There's been a long running discussion about the ethics of travel writers accepting "freebies" and it's an issue most professional travel writers consider a non-issue. Most travel writers accept free or subsidized travel since the industry does not pay enough to first pay all travel expenses and then write and sell the stories. A free or partially free trip or hotel room does not necessarily mean that the travel writer will give a positive review, but in most cases only means that the service will not be mentioned. It's all covered, once again, in a recent post by a travel writer in Texas.

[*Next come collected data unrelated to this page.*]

Hf 2.428 9.904 25.984

A periodic stack of oxide and electrode (Hf42O84Re40W40), relaxed in r2SCAN:
206
Lattice="10.5 0 0 0 10.5 0 0 0 26.599" pbc="T T T"
O 9.618 0.468 0.232
O 9.056 8.336 0.177
Hf 2.897 7.47 0.326
O 5.053 0.682 0.548
O 1.31 1.912 0.62
Hf 3.42 2.163 0.608
O 8.86 5.987 0.837
Hf 7.235 7.368 0.774
O 8.6 2.986 0.974
O 3.938 5.955 1.132
O 1.254 6.577 1.197
O 3.086 9.226 1.305
O 7.258 10.125 1.288
O 5.18 3.072 1.43
O 6.513 5.482 1.635
Hf 6.915 1.8 1.717
O 5.567 7.927 1.92
O 0.658 9.734 1.933
O 2.751 3.666 1.982
Hf 4.974 9.861 2.096
Hf 9.14 9.698 2.202
Hf 8.489 4.663 2.287
O 3.316 1.136 2.427
Hf 1.86 5.243 2.625
O 8.147 7.918 2.629
O 10.486 4.39 2.89
O 8.543 0.949 2.959
Hf 5.099 6.105 3.037
O 7.304 3.213 3.1
O 5.757 0.926 3.201
Hf 2.013 10.336 3.313
Hf 3.866 2.846 3.607
O 3.149 6.562 3.598
O 0.895 1.326 3.877
O 4.035 9.499 3.899
O 7.801 5.576 4.061
O 5.171 4.305 4.169
O 9.422 9.39 4.238
O 2.334 4.075 4.39
Hf 7.591 7.747 4.506
Hf 0.346 3.076 4.589
O 5.586 7.232 4.607
Hf 8.297 0.714 4.931
O 1.726 9.193 4.923
O 6.909 9.642 4.966
O 3.732 1.592 5.084
O 8.945 2.707 5.093
Hf 7.025 3.722 5.08
Hf 5.114 0.196 5.321
Hf 3.493 7.802 5.401
O 0.137 4.945 5.549
O 6.585 1.745 5.595
O 9.017 7.445 5.87
Hf 0.035 8.87 5.991
O 1.581 7.098 6.089
O 1.357 2.748 6.325
O 9.554 0.139 6.425
Hf 2.021 4.897 6.491
O 4.371 9.226 6.47
O 3.803 6.04 6.571
O 7.598 4.685 6.699
Hf 9.291 5.648 6.788
W 1.404 1.986 8.074
W 1.422 7.477 8.095
Re 9.507 0.57 8.358
Re 3.74 5.916 8.643
W 0.674 5.004 9.024
Re 5.867 10.174 9.134
Re 3.244 0.539 9.236
Re 7.648 2.218 9.23
Re 6.238 7.388 9.2
Re 3.751 8.5 9.203
Re 2.998 3.565 9.309
W 9.698 7.23 9.252
W 0.878 9.778 9.403
Re 8.198 4.812 9.531
W 8.247 9.386 9.814
Re 5.133 2.069 9.943
W 10.285 2.714 9.901
Re 5.609 4.703 9.88
Re 1.721 6.979 10.509
W 2.009 1.685 11.074
W 7.637 7.06 11.131
Re 4.164 6.593 11.344
W 5.498 8.831 11.374
Re 2.627 9.245 11.437
W 9.652 0.497 11.503
W 6.767 0.643 11.483
W 7.951 2.925 11.533
W 1.958 4.526 11.536
W 9.848 5.355 11.477
Re 10.266 8.396 11.652
Re 4.293 3.571 11.942
W 4.212 0.741 12.248
W 6.47 5.079 12.323
Re 0.006 2.713 12.589
Re 8.054 9.166 12.779
Re 1.657 0.209 13.329
W 1.494 7.402 13.341
W 8.981 6.722 13.637
Re 3.458 5.664 13.703
Re 6.148 7.277 13.688
W 3.818 8.514 13.741
Re 5.822 2.205 13.84
Re 8.22 1.289 13.894
W 2.614 2.762 13.851
W 8.359 4.009 13.883
W 0.717 4.904 13.908
Re 6.008 10.018 13.941
W 10.229 9.559 14.413
W 5.484 4.542 14.722
Re 3.791 0.58 14.904
Re 10.337 2.546 15.066
W 8.085 8.599 15.6
Re 7.183 6.177 15.824
W 0.375 7.139 15.829
W 2.227 9.004 15.875
W 9.529 4.861 15.988
Re 4.077 2.897 16.121
W 2.105 4.683 16.147
Re 1.408 1.019 16.248
W 3.975 6.575 16.24
W 9.116 0.641 16.344
W 6.304 0.787 16.259
Re 7.375 3.166 16.338
W 5.419 8.804 16.276
Re 3.666 0.557 17.469
Re 5.518 4.893 17.47
W 0.22 9.434 17.696
Re 9.231 7.232 17.766
W 9.945 2.65 17.89
Re 7.873 9.513 17.953
Re 0.346 4.957 18.125
Re 3.74 8.59 18.12
W 1.843 6.969 18.186
W 6.457 7.2 18.209
Re 5.202 2.312 18.343
Re 1.987 2.522 18.264
W 8.067 4.848 18.366
Re 7.522 1.506 18.566
Re 3.364 4.569 18.583
W 5.688 10.072 19.056
O 0.71 9.915 19.597
O 9.105 2.036 19.753
O 6.363 2.352 20.144
O 7.795 4.683 20.231
O 3.929 8.964 20.182
O 1.817 7.155 20.31
Hf 0.439 1.273 20.381
O 6.136 6.822 20.437
Hf 4.151 6.875 20.375
O 3.428 4.932 20.718
Hf 1.223 5.291 20.768
Hf 10.492 8.382 20.8
O 6.185 10.046 20.996
O 8.489 8.267 21.054
Hf 4.482 3.002 21.164
O 9.986 6.285 21.159
Hf 7.954 3.031 21.401
Hf 7.927 6.348 21.468
O 9.585 10.396 21.539
O 3.901 1.168 21.701
O 9.963 2.826 22.002
Hf 4.375 9.765 21.957
O 1.291 1.115 22.209
Hf 7.667 9.577 22.308
O 6.051 3.391 22.394
O 0.927 8.452 22.542
O 3.899 7.616 22.576
O 7.748 1.335 22.658
O 8.282 4.66 22.736
O 3.339 3.342 22.838
O 1.277 5.134 22.838
O 7.126 7.442 23.001
Hf 9.918 1.074 23.239
O 5.769 9.517 23.48
O 3.121 9.959 23.615
Hf 2.599 1.538 23.67
Hf 10.045 4.491 23.773
Hf 2.259 8.099 23.857
O 8.846 9.849 23.982
Hf 6.585 2.398 24.129
O 4.746 1.562 24.209
Hf 2.769 4.623 24.272
O 9.746 6.397 24.334
Hf 5.634 7.327 24.32
O 1.348 3.061 24.464
O 4.596 5.567 24.495
O 9.108 2.576 24.554
O 0.675 0.635 24.74
O 2.085 6.387 25.158
Hf 4.906 10.325 25.249
O 6.839 0.825 25.371
O 4.017 8.288 25.359
O 6.598 3.555 25.658
O 2.987 0.674 25.789
O 6.522 6.291 25.819
O 1.252 8.532 25.782
O 6.487 8.727 25.813
Hf 8.161 9.943 25.815
O 3.59 3.687 25.905
O 10.446 4.567 25.929
Hf 10.336 6.654 26.166
Hf 10.144 2.629 26.318
Hf 5.334 4.74 26.495
Hf 1.19 10.412 26.57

Subsidized travel is controversial and lots of very ethical and pious journalists look down on me as tainted and corrupt because I do it. Fuck 'em. It's a debate I don't bother getting into anymore. Suffice to say that I can't be bought. I accept only trips I think I can sell. If something isn't worth writing about, I don't write about it. I include negative impressions in larger stories when appropriate but rarely write completely negative stories not because I am beholden to anyone, but because they don't sell. Editors with limited space don't want to squander it telling readers where not to go.
I'm an ethical person doing my best in a squirrely field. A lot of newspapers pay peanuts but don't accept stories from subsidized trips. A lot of newspapers have a don't ask-don't tell policy about subsidies but if you get "caught" you're in trouble, not the editor. Many magazines are less stringent in their policies, although Conde Nast Traveler and Travel & Leisure are among those with strict no-subsidies policies. They pay for their reporters' travel. I cracked T&L once a long time ago but got tired of the effort it took to get back in and haven't tried again in many years.
By stating here that I sometimes travel on subsidies I have ensured that I will never write for The New York Times, which claims never to accept stories from writers who have ever accepted a subsidy. I have heard differently from many publicists, who claim to frequently spot stories in the Times by freelancers they have hosted. Nobody will ever go on the record with that, though, because nobody wants to piss off the Times.